SELECTED EXCERPT —
Tomorrow I am going to Sätergläntan craft education centre to teach a five-day course I call A spindle a day. The course is fully booked and I need to bring four spindle types for twelve students plus tools and wool. On the train. Today’s post is all about course prep.
When I started teaching supported spindle spinning a few years ago I was frustrated by the lack of supported spindles in Sweden and the inconvenience of ordering spindles from overseas. I figured that if my students would have to wait three weeks for a spindle once they came back from the course they would have forgotten all they had learned.
Björn Peck woodworking
My solution was to find a professional wood turner here in Sweden and convince them to make the spindles for me. Lucky for me I found the best one, Björn Peck. Before he would do anything he wanted me to show him how I spin with it. He said that he couldn’t make a tool without knowing how it was supposed to be used. I showed him and explained what features I wished for and why.
He made a few prototypes and just a few months after our first meeting he sent me the premiere batch for a five-day course in supported spindle spinning at Sätergläntan craft education center.

This was back in 2018. Since then he has developed his technique after feedback from my students. Today he has eager and happy customers all over the world and makes the most exquisite supported spindles in local Swedish woods. Björn’s spindles are well worth waiting for!
You can read more about Björn and his work here.
A cooperation
I am so happy and proud of the cooperation I have with Björn. He makes spindles for my courses so that my students can walk home with a high quality spindle made by a professional wood turner and local woods. I listen to my students’ feedback about the spindles and pass it on to Björn, so he can improve them even further. We are both winners in this cooperation. I get happy students who can continue their spinning journey after the class with a professionally made tool. Björn gets his spindles sold to happy customers. There is, however, no money exchanged between us. He does put me first in line though, when I have a course coming up.

WHAT TO WORK ON —
Use the post about spindle course prep to answer these short questions.
(a) How many spindle types does the writer need to bring, and for how many students?
(b) What did Björn Peck want to be shown before he would do anything?
(c) How much money is exchanged between the writer and Björn in their cooperation?

MATERIAL PROVIDED —

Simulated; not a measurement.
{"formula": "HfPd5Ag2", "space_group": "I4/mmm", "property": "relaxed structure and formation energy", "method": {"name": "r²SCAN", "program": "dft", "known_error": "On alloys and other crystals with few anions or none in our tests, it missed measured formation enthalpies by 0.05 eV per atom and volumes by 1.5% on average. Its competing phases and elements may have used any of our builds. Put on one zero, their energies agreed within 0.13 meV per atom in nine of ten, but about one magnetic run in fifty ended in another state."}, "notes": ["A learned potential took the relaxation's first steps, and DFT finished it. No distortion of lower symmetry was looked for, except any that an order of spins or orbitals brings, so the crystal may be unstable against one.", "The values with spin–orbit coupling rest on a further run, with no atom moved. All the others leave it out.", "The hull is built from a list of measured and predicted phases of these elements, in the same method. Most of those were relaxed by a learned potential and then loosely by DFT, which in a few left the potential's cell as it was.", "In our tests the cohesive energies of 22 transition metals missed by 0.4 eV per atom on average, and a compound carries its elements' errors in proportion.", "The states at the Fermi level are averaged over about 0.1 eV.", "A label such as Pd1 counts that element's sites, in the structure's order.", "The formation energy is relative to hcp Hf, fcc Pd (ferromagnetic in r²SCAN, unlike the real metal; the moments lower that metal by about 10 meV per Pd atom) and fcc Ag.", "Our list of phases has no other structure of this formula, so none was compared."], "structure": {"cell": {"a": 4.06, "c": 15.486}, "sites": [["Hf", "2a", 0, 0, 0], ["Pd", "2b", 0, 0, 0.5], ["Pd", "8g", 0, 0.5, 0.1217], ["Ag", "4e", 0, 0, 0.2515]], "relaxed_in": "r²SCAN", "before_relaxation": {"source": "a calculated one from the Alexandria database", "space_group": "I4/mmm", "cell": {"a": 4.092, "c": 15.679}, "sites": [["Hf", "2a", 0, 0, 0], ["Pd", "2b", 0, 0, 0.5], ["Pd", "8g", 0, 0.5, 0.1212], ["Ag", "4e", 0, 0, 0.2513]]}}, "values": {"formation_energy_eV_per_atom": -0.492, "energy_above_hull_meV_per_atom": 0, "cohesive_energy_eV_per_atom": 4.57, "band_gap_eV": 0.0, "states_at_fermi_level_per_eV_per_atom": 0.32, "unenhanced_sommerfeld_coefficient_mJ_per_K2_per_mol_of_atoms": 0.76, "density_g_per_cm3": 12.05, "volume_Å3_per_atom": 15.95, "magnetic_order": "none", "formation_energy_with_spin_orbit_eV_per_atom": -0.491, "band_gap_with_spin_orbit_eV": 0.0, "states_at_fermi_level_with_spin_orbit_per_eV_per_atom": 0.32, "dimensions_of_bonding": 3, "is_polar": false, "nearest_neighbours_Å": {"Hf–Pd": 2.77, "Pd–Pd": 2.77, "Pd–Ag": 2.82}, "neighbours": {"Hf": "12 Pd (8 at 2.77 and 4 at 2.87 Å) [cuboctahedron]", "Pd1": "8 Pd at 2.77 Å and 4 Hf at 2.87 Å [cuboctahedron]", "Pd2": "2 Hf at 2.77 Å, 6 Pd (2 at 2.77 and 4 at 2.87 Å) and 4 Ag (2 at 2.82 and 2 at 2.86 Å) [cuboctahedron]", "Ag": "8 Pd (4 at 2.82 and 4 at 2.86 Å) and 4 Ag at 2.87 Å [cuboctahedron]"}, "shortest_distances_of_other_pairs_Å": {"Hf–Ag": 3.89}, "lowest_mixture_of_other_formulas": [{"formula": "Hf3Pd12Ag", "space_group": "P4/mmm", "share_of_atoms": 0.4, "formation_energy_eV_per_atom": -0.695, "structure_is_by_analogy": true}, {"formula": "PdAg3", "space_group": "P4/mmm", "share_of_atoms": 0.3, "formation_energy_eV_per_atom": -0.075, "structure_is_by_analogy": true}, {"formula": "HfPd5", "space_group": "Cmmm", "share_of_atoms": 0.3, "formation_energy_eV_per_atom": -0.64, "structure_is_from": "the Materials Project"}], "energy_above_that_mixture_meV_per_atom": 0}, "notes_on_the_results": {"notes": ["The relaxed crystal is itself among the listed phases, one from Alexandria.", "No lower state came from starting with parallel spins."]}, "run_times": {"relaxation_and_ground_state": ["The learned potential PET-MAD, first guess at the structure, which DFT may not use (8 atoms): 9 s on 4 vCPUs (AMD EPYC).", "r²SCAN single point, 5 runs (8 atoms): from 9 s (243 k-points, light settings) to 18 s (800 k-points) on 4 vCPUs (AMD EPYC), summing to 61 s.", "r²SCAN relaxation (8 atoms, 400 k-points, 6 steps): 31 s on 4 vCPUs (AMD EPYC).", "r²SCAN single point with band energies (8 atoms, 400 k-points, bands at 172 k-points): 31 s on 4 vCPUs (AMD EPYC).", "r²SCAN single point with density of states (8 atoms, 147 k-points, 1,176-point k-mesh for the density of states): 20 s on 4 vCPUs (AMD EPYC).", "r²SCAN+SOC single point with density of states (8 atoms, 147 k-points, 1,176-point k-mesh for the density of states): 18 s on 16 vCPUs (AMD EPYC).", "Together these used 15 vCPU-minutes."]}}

REPLY —
(a) The writer needs to bring four spindle types for twelve students.
(b) He wanted the writer to show him how they spin with a supported spindle.
(c) No money is exchanged between them.